### [What to do]
Within the material below, transcribe exactly the lines from the one holding "16. tetragonal hafnium" through the one holding "O<sub>4</sub>TiV [Pmc2<sub>1</sub>, orthorhombic]", keeping both ends and skipping the rest.
[Start of Attachment]
First-principles data

1. orthorhombic PdHfSi (Pnma): SevenNet-l3i5 (machine-learned potential) volume 16.3 Å³ per atom [experiment: volume = 16.05 Å³/atom (diffraction)]
2. orthorhombic iron digermanide (FeGe2) (Fmmm), (001) in-plane biaxial strain of +2%: DFT (PBE) calculated bandgap 0.00 eV [experiment: unstrained FeGe2 (I4/mcm): band gap = 0 eV (metallic, no gap)]
3. monoclinic hafnium tetrachloride (HfCl4) (P2/c): rev-vdW-DF2 (remark: doubtful) directional harmonic mean hole mass ⟨1/mh*⟩⁻¹ 1.671 m_e
4. monoclinic Ge2HfN4 (Pm), biaxially strained by +4.5% in the (010) plane, cell otherwise fixed: DFT (PBE) (remark: doubtful) directional harmonic mean hole mass ⟨1/mh*⟩⁻¹ 1.052 m_e
5. Zr2VRu3Si3 (Amm2): SevenNet-0 (machine-learned potential) isotropic shear modulus μ (Hill approximation) 46.06 GPa, VRH-averaged elastic modulus E 127.6 GPa
6. orthorhombic Mn2Ca3O7 (Cmc21), ε = +3% along [001], all other strain components zero: DFT (PBEsol) (remark: doubtful) directional harmonic mean hole mass ⟨1/mh*⟩⁻¹ 4.737 m_e
7. tetragonal AlTa (P4/mmm): SevenNet-l3i5 (machine-learned potential) volume 16.8 Å³ per atom
8. B2 AuCd (Pm-3m): r2SCAN meta-GGA volume 18.9 Å³ per atom [experiment: volume = 18.30 Å³/atom (diffraction)]
9. ReSeTe, 2D form: DFT (PBEsol) DOS within ~0.2 eV of EF 0.869 states/eV per atom
10. monoclinic ordered Sn0.5Si2Ge1.5C (Cm): optB88-vdW DOS within ~0.2 eV of EF 0.053 states/eV per atom
11. hexagonal ordered InGa0.5Al0.5O3 (P-6m2): DFT (PBE) volume 11.8 Å³ per atom
12. monoclinic RuTiO4 (P21/c), biaxially strained by +3% in the (010) plane, cell otherwise fixed: DFT (PBE) magnetic moment per atom 0.11 μ_B/atom
13. L12 FePt3: PW91 (remark: not the ground state) volume 15.0 Å³ per atom [experiment: volume = 14.42 Å³/atom (diffraction)]
14. Zr3NbC4 (R-3m): PET-OMAD-S (machine-learned potential) volume 12.2 Å³ per atom
15. NaCuO (P4/mmm): DFT (PBE) isotropic shear modulus μ (Hill approximation) 33.96 GPa, VRH-averaged elastic modulus E 85.27 GPa, maximum zone-centre vibrational frequency of the computational cell 737.7 cm-1, Poisson's ratio from the Hill-averaged bulk and shear moduli 0.256, longitudinal sound velocity vl (polycrystalline) 5.180 km s⁻¹, aggregate shear-wave velocity VS 2.968 km s⁻¹
16. tetragonal hafnium dioxide: DFT (PBE) calculated bandgap 4.73 eV [experiment: HfO2 (phase not stated): band gap = 5.8 eV (approximate value)]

Calculated properties

ordered Sn<sub>0.5</sub>Ge<sub>0.5</sub>Sb<sub>2</sub>Te<sub>4</sub> [Cm, monoclinic] | PET-MAD-S 1.6+D3(BJ) (machine-learned potential) | Hill-averaged shear modulus G<sub>H</sub>: 17.19 GPa | VRH Young's modulus: 43.63 GPa | Poisson's ratio (Voigt–Reuss–Hill average): 0.269
ordered Ta<sub>0.5</sub>Nb<sub>0.5</sub>N [P-6, hexagonal] | MACE-MPA-0 (machine-learned potential) | Hill-averaged shear modulus G<sub>H</sub>: 96.15 GPa | VRH Young's modulus: 263.6 GPa | elastic stiffness constant C<sub>11</sub>: 450.1 GPa | elastic stiffness constant C<sub>12</sub>: 296.7 GPa | elastic stiffness constant C<sub>13</sub>: 251.3 GPa | elastic stiffness constant C<sub>33</sub>: 561.1 GPa
O<sub>4</sub>TiV [Pmc2<sub>1</sub>, orthorhombic] | PET-OMat-S (machine-learned potential) | Hill-averaged shear modulus G<sub>H</sub>: 25.64 GPa | VRH Young's modulus: 67.94 GPa | Poisson's ratio (Voigt–Reuss–Hill average): 0.325 | aggregate compressional wave velocity V<sub>P</sub>: 6.069 km/s | transverse wave speed c<sub>T</sub> in a polycrystalline solid: 3.092 km/s | Θ<sub>D</sub> (elastic): 402.8 K
Mo<sub>2</sub>N<sub>3</sub>Ta [R32, rhombohedral] | MACE-MPA-0 (machine-learned potential) | Hill-averaged shear modulus G<sub>H</sub>: 165.7 GPa | VRH Young's modulus: 437.1 GPa | frequency of the highest optical mode at Γ in the computed cell: 541.7 cm⁻¹ | energy relative to the composition-weighted average of MoN and TaN in their P-6m2 forms: 34.02 meV atom⁻¹ | Poisson's ratio (Voigt–Reuss–Hill average): 0.319 | aggregate compressional wave velocity V<sub>P</sub>: 7.467 km/s
Cs<sub>4</sub>SSnTe<sub>3</sub> [R3m, rhombohedral] | PET-OMAD-S (machine-learned potential) | Hill-averaged shear modulus G<sub>H</sub>: 5.21 GPa | VRH Young's modulus: 13.43 GPa | frequency of the highest optical mode at Γ in the computed cell: 333.7 cm⁻¹ | energy relative to the composition-weighted average of Cs<sub>4</sub>SnS<sub>4</sub> and Cs<sub>4</sub>SnTe<sub>4</sub> in their P-43m forms: 11.39 meV atom⁻¹ | Poisson's ratio (Voigt–Reuss–Hill average): 0.288 | aggregate compressional wave velocity V<sub>P</sub>: 2.015 km/s
CdNiSe<sub>2</sub> [R3m, rhombohedral] | PET-OMat-S (machine-learned potential) | Hill-averaged shear modulus G<sub>H</sub>: 8.28 GPa | VRH Young's modulus: 23.66 GPa | elastic stiffness constant C<sub>11</sub>: 73.06 GPa | elastic stiffness constant C<sub>12</sub>: 48.27 GPa | elastic stiffness constant C<sub>13</sub>: 43.96 GPa | elastic stiffness constant C<sub>33</sub>: 81.49 GPa
Zn5S2SeTe2 [Imm2] | PET-OMat-S+D3(BJ) (machine-learned potential) | Hill-averaged shear modulus G<sub>H</sub>: 26.43 GPa | VRH Young's modulus: 69.18 GPa
Al<sub>2</sub>InN<sub>7</sub>Sc<sub>4</sub> [R3m, rhombohedral] | PET-OMAD-S (machine-learned potential) | Hill-averaged shear modulus G<sub>H</sub>: 130.4 GPa | VRH Young's modulus: 324.8 GPa | elastic stiffness constant C<sub>11</sub>: 409.8 GPa | elastic stiffness constant C<sub>12</sub>: 124.5 GPa | elastic stiffness constant C<sub>13</sub>: 101.5 GPa | elastic stiffness constant C<sub>33</sub>: 436.6 GPa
[End of Attachment]
### [Result for this task]
16. tetragonal hafnium dioxide: DFT (PBE) calculated bandgap 4.73 eV [experiment: HfO2 (phase not stated): band gap = 5.8 eV (approximate value)]

Calculated properties

ordered Sn<sub>0.5</sub>Ge<sub>0.5</sub>Sb<sub>2</sub>Te<sub>4</sub> [Cm, monoclinic] | PET-MAD-S 1.6+D3(BJ) (machine-learned potential) | Hill-averaged shear modulus G<sub>H</sub>: 17.19 GPa | VRH Young's modulus: 43.63 GPa | Poisson's ratio (Voigt–Reuss–Hill average): 0.269
ordered Ta<sub>0.5</sub>Nb<sub>0.5</sub>N [P-6, hexagonal] | MACE-MPA-0 (machine-learned potential) | Hill-averaged shear modulus G<sub>H</sub>: 96.15 GPa | VRH Young's modulus: 263.6 GPa | elastic stiffness constant C<sub>11</sub>: 450.1 GPa | elastic stiffness constant C<sub>12</sub>: 296.7 GPa | elastic stiffness constant C<sub>13</sub>: 251.3 GPa | elastic stiffness constant C<sub>33</sub>: 561.1 GPa
O<sub>4</sub>TiV [Pmc2<sub>1</sub>, orthorhombic] | PET-OMat-S (machine-learned potential) | Hill-averaged shear modulus G<sub>H</sub>: 25.64 GPa | VRH Young's modulus: 67.94 GPa | Poisson's ratio (Voigt–Reuss–Hill average): 0.325 | aggregate compressional wave velocity V<sub>P</sub>: 6.069 km/s | transverse wave speed c<sub>T</sub> in a polycrystalline solid: 3.092 km/s | Θ<sub>D</sub> (elastic): 402.8 K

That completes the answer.